Is Chinese aid different from traditional aid?
Our meta-regression analysis suggests that the impact of Chinese foreign assistance on recipient countries’ development outcomes bears similarities and differences with that of traditional aid from OECD DAC donors. For instance, the positive but negligible effect of Chinese aid on economic outcomes is consistent with previous meta-analyses on traditional aid (Doucouliagos and Paldam, 2013). Similarly, the absence of a robust average effect of Chinese official assistance on governance outcomes appears to echo the mixed results from the Western aid literature, with some studies showing that aid increases corruption (Svensson, 2000), undermines democracy (Djankov et al., 2008), and disincentivizes domestic reforms (Bräutigam and Knack, 2004), while others find beneficial effects on governance (Okada and Samreth, 2012). However, our results for Chinese official development assistance depart from the empirical literature on the impact of traditional aid on Western donors’ soft power, which mostly points to positive effects. For instance, Andrabi and Das (2021) find that Western aid to Pakistan following the 2005 earthquake improved the local population’s trust in Europeans and Americans. Dell and Querubin (2018) show that during the Vietnam War, citizens in regions where the U.S. military implemented development programs reported more positive attitudes towards Americans. Our results for China also contrast with studies that identified the conflict-fueling effect of aid from Western donors (Besley and Persson, 2011), and the overwhelming evidence of positive contributions of OECD DAC aid to education, as summarized by Riddell and Niño-Zarazúa (2016), and health. As for the environmental implications of foreign assistance, our meta-regression analysis suggests an adverse average effect for Beijing, while the results from the traditional aid literature are mixed.

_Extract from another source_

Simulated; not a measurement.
{"formula": "SrY2H8", "space_group": "Immm", "property": "relaxed structure and formation energy", "method": {"name": "r²SCAN", "program": "dft", "known_error": "On compounds other than oxides and halides in our tests, it missed measured formation enthalpies by 0.06 eV per atom and volumes by 1.6% on average. Its competing phases and elements may have used any of our builds. Put on one zero, their energies agreed within 0.13 meV per atom in nine of ten, but about one magnetic run in fifty ended in another state."}, "notes": ["The hull is built from a list of measured and predicted phases of these elements, in the same method. Most of those were relaxed by a learned potential and then loosely by DFT, which in a few left the potential's cell as it was.", "In our tests the cohesive energies of 22 transition metals missed by 0.4 eV per atom on average, and a compound carries its elements' errors in proportion.", "The formation energy leaves out zero-point energy, which matters with so much hydrogen.", "A label such as H1 counts that element's sites, in the structure's order.", "The formation energy is relative to fcc Sr (ferromagnetic in r²SCAN, unlike the real metal; the moments lower that metal by about 8 meV per Sr atom), hcp Y (ferromagnetic in r²SCAN, unlike the real metal; the moments lower that metal by about 40 meV per Y atom) and H₂ molecules.", "Our list of phases has no other structure of this formula, so none was compared.", "The gap in r²SCAN is typically 20 to 30% too narrow, by our tests."], "structure": {"cell": {"a": 3.69, "b": 5.481, "c": 11.204}, "sites": [["Sr", "2a", 0, 0, 0], ["Y", "4i", 0, 0, 0.3204], ["H", "4h", 0, 0.1999, 0.5], ["H", "4j", 0.5, 0, 0.1735], ["H", "8l", 0, 0.2813, 0.1633]], "relaxed_in": "r²SCAN", "before_relaxation": {"source": "a guess, made by putting other elements into a known structure and scaling its cell", "space_group": "Immm", "cell": {"a": 3.752, "b": 5.27, "c": 11.245}, "sites": [["Sr", "2a", 0, 0, 0], ["Y", "4i", 0, 0, 0.3231], ["H", "4h", 0, 0.2193, 0.5], ["H", "4j", 0.5, 0, 0.1773], ["H", "8l", 0, 0.2735, 0.1565]]}}, "values": {"formation_energy_eV_per_atom": -0.665, "energy_above_hull_meV_per_atom": 35, "cohesive_energy_eV_per_atom": 3.28, "band_gap_eV": 1.36, "gap_is_direct": false, "least_direct_gap_eV": 1.95, "density_g_per_cm3": 4.01, "volume_Å3_per_atom": 10.3, "magnetic_order": "none", "dimensions_of_bonding": 3, "is_polar": false, "nearest_neighbours_Å": {"H–H": 2.19, "Y–H": 2.21, "Sr–H": 2.39}, "neighbours": {"Sr": "12 H (4 at 2.39, 4 at 2.47 and 4 at 2.68 Å) [SrH₁₂ cuboctahedron]", "Y": "12 H at 2.21 to 2.74 Å [distorted YH₁₂ anticuboctahedron]", "H1": "1 H at 2.19 Å, 2 Y at 2.29 Å and 2 Sr at 2.47 Å", "H2": "2 H at 2.19 Å (66° apart), 4 Y (2 at 2.47 and 2 at 2.74 Å) and 2 Sr at 2.68 Å", "H3": "1 H at 2.19 Å, 3 Y (2 at 2.21 and 1 at 2.34 Å) and 1 Sr at 2.39 Å"}, "shortest_distances_of_other_pairs_Å": {"Sr–Y": 3.59, "Y–Y": 3.66, "Sr–Sr": 3.69}, "lowest_mixture_of_other_formulas": [{"formula": "YH3", "space_group": "P6_3cm", "share_of_atoms": 0.727, "formation_energy_eV_per_atom": -0.714, "structure_is_from": "the Materials Project"}, {"formula": "SrH2", "space_group": "Pnma", "share_of_atoms": 0.273, "formation_energy_eV_per_atom": -0.661, "structure_is_from": "the Materials Project"}], "energy_above_that_mixture_meV_per_atom": 35}, "notes_on_the_results": {"notes": ["DFT reaches this structure both by itself and after a learned potential has taken the relaxation's first steps. No distortion of lower symmetry was looked for, except any that an order of spins or orbitals brings, so the crystal may be unstable against one.", "Through its 12 H, Sr shares faces with 2 Sr and 10 Y, and corners with 4 Y. Through its 12 H, Y shares faces with 5 Sr and 6 Y, an edge with 1 Y, and corners with 2 Sr and 2 Y.", "No moments survive from a start with parallel spins.", "The band gap is indirect, from a point near k = (0, 0.28, 1) to a point near k = (0.42, 0.03, 1). The least direct gap lies at a point near k = (0, 0.3, 1). Here k is in the reciprocal axes of the conventional cell."]}, "run_times": {"relaxation_and_ground_state": ["The learned potential PET-MAD, first guess at the structure, which DFT may not use (11 atoms): 7 s on 4 vCPUs (AMD EPYC).", "r²SCAN single point, 3 runs (11 atoms): from 7 s (320 k-points) to 17 s (80 k-points, spin-polarised) on 4 vCPUs, summing to 40 s.", "r²SCAN relaxation, 2 runs (11 atoms): 12 s (48 k-points, 5 steps) and 19 s (80 k-points, 7 steps) on 4 vCPUs (Intel Xeon).", "r²SCAN single point with band energies, 4 runs (11 atoms, 72 k-points): from 6 s (bands at 11 k-points) to 9 s (bands at 110 k-points) on 4 vCPUs (Intel Xeon), summing to 29 s.", "Together these used 7.1 vCPU-minutes."]}}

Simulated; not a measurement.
{"formula": "Cs2NaPbF6", "space_group": "Fm-3m", "property": "refractive index and optical absorption", "method": {"name": "r²SCAN by independent particles, moved to HSE06's gap, without excitons, local fields, phonons or spin–orbit coupling", "program": "dft", "known_error": "We have no test on magnets, and in our tests on 54 other crystals with direct gaps over 1.2 eV, it missed the refractive index measured below the gap by 3% on average."}, "notes": ["The onsets share the error of HSE06's gap. We have no test on such magnets, and in our tests on 44 magnetic insulators of 3d metals HSE06 missed the measured gap by 0.7 eV on average.", "The remaining notes are on the crystal's structure and ground state.", "r²SCAN can choose the wrong magnetic order, or give one to a crystal that really has none."], "caution": "Some of these results are doubtful; see the notes after them.", "values": {"refractive_index_at_long_wavelengths": 1.71, "electronic_permittivity": 2.93, "refractive_index_at_589_nm": 1.48, "abbe_number": null, "onset_of_direct_absorption_at_1_per_μm_eV": 1.54, "onset_above_band_gap_eV": 0.27, "onset_of_direct_absorption_at_10_per_μm_eV": 1.54, "direct_absorption_at_589_nm_per_μm": 0, "efficiency_of_an_ideal_solar_cell_0.5_μm_thick_by_direct_absorption_percent": 5.9}, "structure": {"cell": {"a": 9.108}, "sites": [["Cs", "8c", 0.25, 0.25, 0.25], ["Na", "4a", 0, 0, 0], ["Pb", "4b", 0.5, 0.5, 0.5], ["F", "24e", 0.2533, 0, 0]], "relaxed_in": "r²SCAN", "starting_structure": "a calculated one from the Materials Project"}, "ground_state": {"method": "r²SCAN", "program": "dft", "energy_above_hull_meV_per_atom": 23, "magnetic_order": "antiferromagnetic"}, "notes_on_the_results": {"notes": ["Every transition is moved up by 0.89 eV, which makes the least direct gap 1.54 eV, as in HSE06. The band gap in HSE06 is 1.27 eV, and without phonons nothing is absorbed between the two.", "The transition across r²SCAN's least direct gap is weak: its Kane energy 2|p|²/m is 0.17 eV, as a mean over polarisations. No transition at that point up to 3.0 eV higher has a mean Kane energy of 1 eV. But absorption is strong just above that gap, so the transition across the least direct gap doesn't describe the edge.", "Up to 9 eV, the mean ε₂, smoothed by 0.1 eV, has peaks of 1.3 at 4.5 eV, 3.6 at 5.9 eV and 1.6 at 7.1 eV.", "The mean index rises by 0.2427 from 656 to 486 nm, for an Abbe number of 2.0, which doesn't count, since the crystal absorbs at or near those wavelengths.", "Sunlight (AM1.5G) offers 36.6 mA/cm² above the band gap of 1.27 eV, of which a film 500 nm thick on a mirror, with no reflection at its front, absorbs 6.9 by direct transitions. With only the radiative loss of a perfect absorber with that gap, a film's efficiency would be 5.9%. That is as uncertain as the absorption near the edge.", "The shift exceeds the gap that it corrects, so the strength of the absorption near the edge is uncertain. Where that absorption is strong, the index is uncertain too, even at long wavelengths. In a magnet one shift for all transitions is crude, and those within an ion's own shell, which colour many such crystals, are missing. Its magnetic order, with its orbitals, has less symmetry than the given structure, and so adds to any difference between polarisations. Domains, or warmth, would average that part out. If p, d or f levels of Pb form a band edge, spin–orbit coupling mixes them, which can brighten a weak or forbidden transition, though not one that parity forbids.", "The order of its spins splits polarisations that the given structure makes alike, so the spread of the onsets is unsure, and the birefringence may owe something to that order.", "The remaining notes are on the crystal's structure and ground state.", "In r²SCAN, a gap as narrow as this crystal's is often half the real one, or less.", "By the formula's charges, its Pb has a partly filled s shell, so in the real crystal those ions may split into two valences, and have no moments. In our tests the lowest forms of BaBiO₃, SrBiO₃ and BiO₂ had two Bi sites and no moments."]}, "run_times": {"this_property": ["HSE06 single point with band energies (20 atoms, 32 k-points, bands at 2 k-points, spin-polarised): 36 s on 16 vCPUs (Intel Xeon).", "r²SCAN single point with independent-particle optics (20 atoms, 256 k-points, 157 bands, k·p interpolation between the k-points, spin-polarised): 95 s on 16 vCPUs (Intel Xeon).", "r²SCAN single point with independent-particle optics (20 atoms, 256 k-points, 1 k-point for the optics, 28 empty bands, spin-polarised): 47 s on 16 vCPUs (Intel Xeon).", "Together these used 47 vCPU-minutes."]}}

Avenues for future research on Chinese aid
China’s recent pledge to develop a modern statistical information system for foreign assistance is a welcome step toward transparency that could provide fertile ground for further research. With China poised to remain a key provider of development finance in the foreseeable future, a meta-regression analysis could provide useful insight into the debated literature on the determinants of Beijing’s aid allocation. Beyond foreign aid, taking stock of the development effects of other Chinese flows such as trade and foreign direct investment could also be of interest given the considerable interest in China’s footprint in developing countries.